The following clauses and/or examples pertain to further embodiments:
One example embodiment may be a method comprising wirelessly receiving frames at a wireless display sink, decoding the frames, increasing the frame rate of the decoded frames, and using the increased frame rate to insert delayed frames. The method may include increasing the frame rate by an integral multiple of a host frame rate. The method may include inserting a number of delayed frames based on the increased sink frame rate, the size of the frames and the number of delayed frames. The method may include determining which frames to display using the increased frame rate based on a frame time index of frames available for display. The method may include creating as uniform a spacing in time as made possible by the increased frame rate. The method may include using statistics to decide which frames to display to keep a smooth temporal flow. The method may include using statistics including using motion and spatial detail statistics. The method may include obtaining statistics from a compressed frame stream including the frames. The method may include inferring the statistics independently of a compressed frame stream including the frames.
Another example embodiment may be one or more non-transitory computer readable media storing instructions to perform a sequence comprising wirelessly receiving frames at a wireless display sink, decoding the frames, increasing the frame rate of the decoded frames, and using the increased frame rate to insert delayed frames. The media may further store instructions to perform a sequence including increasing the frame rate by an integral multiple of a host frame rate. The media may further store instructions to perform a sequence including inserting a number of delayed frames based on the increased sink frame rate, the size of the frames and the number of delayed frames. The media may further store instructions to perform a sequence including determining which frames to display using the increased frame rate based on a frame time index of frames available for display.
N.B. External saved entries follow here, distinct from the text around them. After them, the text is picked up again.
When an In atom (bonded to 4 O; 3.68 Å from the defect) at interstitial H (charge -1; as H on metal; nearest metals In at 1.8 Å, In at 1.9 Å, Ga at 3.1 Å, Ga at 3.3 Å and In at 3.3 Å) in amorphous In-Ga-Zn oxide (In:Ga:Zn = 10:1:1) is calculated with r²SCAN (remark: not checked against measurements; a learned potential made the glass; usually not the lowest form at this charge; includes a lasting rearrangement of the glass; without the cell's charged background, about 0.2 eV higher per unit of positive charge; with the core hole its sign may differ), the initial-state In 1s binding-energy shift (relative to its element's mean in the defect-free film) is 0.41 eV and the initial-state In 1s binding-energy shift (relative to the same atom without the defect) is 0.01 eV.

We ran r²SCAN on an In atom (with a share of the trapped electrons; neighbours O at 2.06, 2.09 and 2.24 Å; nearest metal Ga at 2.66 Å; 3.84 Å from the defect) at an O vacancy holding one H (charge -1; as H on metal; the missing O was bonded to 2 In and 1 Ga; nearest metals Ga at 1.7 Å, In at 2.1 Å, Zn at 2.7 Å, In at 3.4 Å and Zn at 3.5 Å) in a-In–Ga–Zn–O with cation ratio In:Ga:Zn = 4:2:3 (remark: not checked against measurements; a learned potential made the glass; it may ionize in a larger cell; metals trap two of the electrons, and in HSE06 such forms are almost never as stable as charge +1; includes a lasting rearrangement of the glass; without the cell's charged background, about 0.2 eV higher per unit of positive charge; with the core hole its sign may differ) and found that its initial-state In 1s binding-energy shift (relative to its element's mean in the defect-free film) is 0.02 eV and its initial-state In 1s binding-energy shift (relative to the same atom without the defect) is 0.25 eV.

We ran r²SCAN on an In atom (bonded to 6 O; to 7 O without the defect; 2.39 Å from the defect) at an O vacancy (charge +2; the missing O was bonded to 3 In and 1 Ga; nearest metals Ga at 2.1 Å, In at 2.4 Å, In at 2.6 Å, Ga at 3.2 Å and In at 3.3 Å) in indium gallium oxide (amorphous, 2 In per 1 Ga) (remark: not checked against measurements; a learned potential made the glass; without the cell's charged background, about 0.2 eV higher per unit of positive charge; with the core hole its sign may differ) and found that its initial-state In 1s binding-energy shift (relative to its element's mean in the defect-free film) is 0.03 eV and its initial-state In 1s binding-energy shift (relative to the same atom without the defect) is 0.01 eV.

When an In atom (bonded to 5 O; to 6 O without the defect; 2.45 Å from the defect) at an O vacancy (charge +2; the missing O was bonded to 2 In, 1 Ga and 1 Zn; nearest metals In at 2.4 Å, In at 2.5 Å, Zn at 2.6 Å, Ga at 2.8 Å and Zn at 2.9 Å) in a-In–Ga–Zn–O with cation ratio In:Ga:Zn = 2:1:3 is calculated with r²SCAN (remark: not checked against measurements; a learned potential made the glass; without the cell's charged background, about 0.2 eV higher per unit of positive charge; with the core hole its sign may differ), the initial-state In 1s binding-energy shift (relative to its element's mean in the defect-free film) is -0.09 eV and the initial-state In 1s binding-energy shift (relative to the same atom without the defect) is 0.24 eV.

When an In atom (bonded to 6 O; to 5 O without the defect; 2.76 Å from the defect) at interstitial H (charge -1; as a hydroxyl; nearest metals Ga at 2.5 Å, Ga at 2.6 Å, In at 2.7 Å, In at 2.7 Å and In at 2.8 Å) in a-In–Ga–Zn–O with cation ratio In:Ga:Zn = 2:1:1 is calculated with r²SCAN (remark: not checked against measurements; a learned potential made the glass; metals trap two of the electrons, and in HSE06 such forms are almost never as stable as charge +1; includes a lasting rearrangement of the glass; without the cell's charged background, about 0.2 eV higher per unit of positive charge; with the core hole its sign may differ), the initial-state In 1s binding-energy shift (relative to its element's mean in the defect-free film) is -0.23 eV and the initial-state In 1s binding-energy shift (relative to the same atom without the defect) is -0.27 eV.

We ran r²SCAN on an In atom (bonded to 5 O; 3.54 Å from the defect) at an O vacancy (charge 0; the missing O was bonded to 2 In, 1 Ga and 1 Zn; nearest metals Ga at 1.6 Å, In at 1.8 Å, Zn at 2.3 Å, In at 2.7 Å and In at 3.5 Å) in a-In–Ga–Zn–O with cation ratio In:Ga:Zn = 5:1:6 (remark: not checked against measurements; a learned potential made the glass; with the core hole its sign may differ) and found that its initial-state In 1s binding-energy shift (relative to its element's mean in the defect-free film) is 0.02 eV and its initial-state In 1s binding-energy shift (relative to the same atom without the defect) is 0.11 eV.

When an In atom (bonded to 5 O; 2.77 Å from the defect) at interstitial H (charge -1; as a hydroxyl; nearest metals Ga at 2.5 Å, In at 2.6 Å, In at 2.8 Å, In at 2.9 Å and In at 3.0 Å) in indium gallium oxide (amorphous, 1 In per 1 Ga) is calculated with r²SCAN (remark: not checked against measurements; a learned potential made the glass; metals trap two of the electrons, and in HSE06 such forms are almost never as stable as charge +1; includes a lasting rearrangement of the glass; without the cell's charged background, about 0.2 eV higher per unit of positive charge; with the core hole its sign may differ), the initial-state In 1s binding-energy shift (relative to its element's mean in the defect-free film) is -0.04 eV and the initial-state In 1s binding-energy shift (relative to the same atom without the defect) is 0.02 eV.

We ran r²SCAN on an In atom (bonded to 5 O; 2.65 Å from the defect) at interstitial H (charge -1; as a hydroxyl; nearest metals In at 2.6 Å, In at 2.7 Å, In at 3.0 Å, In at 3.0 Å and In at 3.1 Å) in amorphous In-Ga-Zn oxide (In:Ga:Zn = 3:1:2) (remark: not checked against measurements; a learned potential made the glass; the structure isn't a minimum in HSE06; it may ionize in a larger cell; metals trap two of the electrons, and in HSE06 such forms are almost never as stable as charge +1; includes a lasting rearrangement of the glass; without the cell's charged background, about 0.2 eV higher per unit of positive charge; with the core hole its sign may differ) and found that its initial-state In 1s binding-energy shift (relative to its element's mean in the defect-free film) is 0.14 eV and its initial-state In 1s binding-energy shift (relative to the same atom without the defect) is -0.29 eV.

When an In atom (with a share of the trapped electrons; neighbours O at 2.08, 2.09 and 2.20 Å; nearest metal In at 2.75 Å; 2.76 Å from the defect) at interstitial H (charge -1; as a hydroxyl; nearest metals Zn at 2.4 Å, Ga at 2.4 Å, Zn at 2.5 Å, In at 2.7 Å and In at 2.8 Å) in amorphous InGaZnO4 is calculated with r²SCAN (remark: not checked against measurements; a learned potential made the glass; metals trap two of the electrons, and in HSE06 such forms are almost never as stable as charge +1; without the cell's charged background, about 0.2 eV higher per unit of positive charge; with the core hole its sign may differ), the initial-state In 1s binding-energy shift (relative to its element's mean in the defect-free film) is 0.21 eV and the initial-state In 1s binding-energy shift (relative to the same atom without the defect) is 0.21 eV.

We ran r²SCAN on an In atom (bonded to 5 O; 2.72 Å from the defect) at interstitial H (charge -1; as a hydroxyl; nearest metals In at 2.4 Å, In at 2.7 Å, In at 2.7 Å, In at 2.7 Å and In at 2.8 Å) in indium zinc oxide (amorphous, 5 In per 1 Zn) (remark: not checked against measurements; a learned potential made the glass; it may ionize in a larger cell; metals trap two of the electrons, and in HSE06 such forms are almost never as stable as charge +1; without the cell's charged background, about 0.2 eV higher per unit of positive charge; with the core hole its sign may differ) and found that its initial-state In 1s binding-energy shift (relative to its element's mean in the defect-free film) is -0.19 eV and its initial-state In 1s binding-energy shift (relative to the same atom without the defect) is -0.30 eV.

We ran r²SCAN on an In atom (bonded to 6 O; 3.71 Å from the defect) at an O vacancy holding one H (charge +1; as H on metal; the missing O was bonded to 3 In and 1 Zn; nearest metals In at 2.0 Å, In at 2.2 Å, Zn at 2.2 Å, In at 2.7 Å and In at 3.5 Å) in a-In–Ga–Zn–O with cation ratio In:Ga:Zn = 5:1:3 (remark: not checked against measurements; a learned potential made the glass; without the cell's charged background, about 0.2 eV higher per unit of positive charge; with the core hole its sign may differ) and found that its initial-state In 1s binding-energy shift (relative to its element's mean in the defect-free film) is -0.14 eV and its initial-state In 1s binding-energy shift (relative to the same atom without the defect) is -0.04 eV.

When an In atom (bonded to 6 O; 3.85 Å from the defect) at interstitial H (charge -1; as a hydroxyl; nearest metals In at 2.6 Å, In at 2.6 Å, In at 3.2 Å, Ga at 3.2 Å and In at 3.3 Å) in indium gallium oxide (amorphous, 3 In per 1 Ga) is calculated with r²SCAN (remark: not checked against measurements; a learned potential made the glass; it may ionize in a larger cell; metals trap two of the electrons, and in HSE06 such forms are almost never as stable as charge +1; without the cell's charged background, about 0.2 eV higher per unit of positive charge; with the core hole its sign may differ), the initial-state In 1s binding-energy shift (relative to its element's mean in the defect-free film) is -0.30 eV and the initial-state In 1s binding-energy shift (relative to the same atom without the defect) is 0.04 eV.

The media may further store instructions to perform a sequence including creating as uniform a spacing in time as made possible by the increased frame rate. The media may further store instructions to perform a sequence including using statistics to decide which frames to display to keep a smooth temporal flow. The media may further store instructions to perform a sequence including wherein using statistics including using motion and spatial detail statistics. The media may further store instructions to perform a sequence including obtaining statistics from a compressed frame stream including the frames. The media may further store instructions to perform a sequence including inferring the statistics independently of a compressed frame stream including the frames.
In another example embodiment an apparatus comprising a processor to provide wirelessly receiving frames at a wireless display sink, decode the frames, increase the frame rate of the decoded frames and use the increased frame rate to insert delayed frames, and a memory coupled to said processor. The apparatus may include said processor to increase the frame rate by an integral multiple of a host frame rate. The apparatus may include said processor to insert a number of delayed frames based on the increased sink frame rate, the size of the frames and the number of delayed frames. The apparatus may include said processor to determine which frames to display using the increased frame rate based on a frame time index of frames available for display. The apparatus may include said processor to create as uniform a spacing in time as made possible by the increased frame rate. The apparatus may include said processor to use statistics to decide which frames to display to keep a smooth temporal flow. The apparatus may include wherein said processor to use statistics including using motion and spatial detail statistics. The apparatus may include said processor to obtain statistics from a compressed frame stream including the frames. The apparatus may include said processor to infer the statistics independently of a compressed frame stream including the frames. The apparatus may include a transceiver and an antenna
References throughout this specification to “one embodiment” or “an embodiment” mean that a particular feature, structure, or characteristic described in connection with the embodiment is included in at least one implementation encompassed within the present disclosure. Thus, appearances of the phrase “one embodiment” or “in an embodiment” are not necessarily referring to the same embodiment. Furthermore, the particular features, structures, or characteristics may be instituted in other suitable forms other than the particular embodiment illustrated and all such forms may be encompassed within the claims of the present application.
While a limited number of embodiments have been described, those skilled in the art will appreciate numerous modifications and variations therefrom. It is intended that the appended claims cover all such modifications and variations as fall within the true spirit and scope of this disclosure.

Claims

What is claimed is:

1. A method comprising:

wirelessly receiving frames at a wireless display sink;

decoding the frames;

increasing the frame rate of the decoded frames; and

using the increased frame rate to insert delayed frames.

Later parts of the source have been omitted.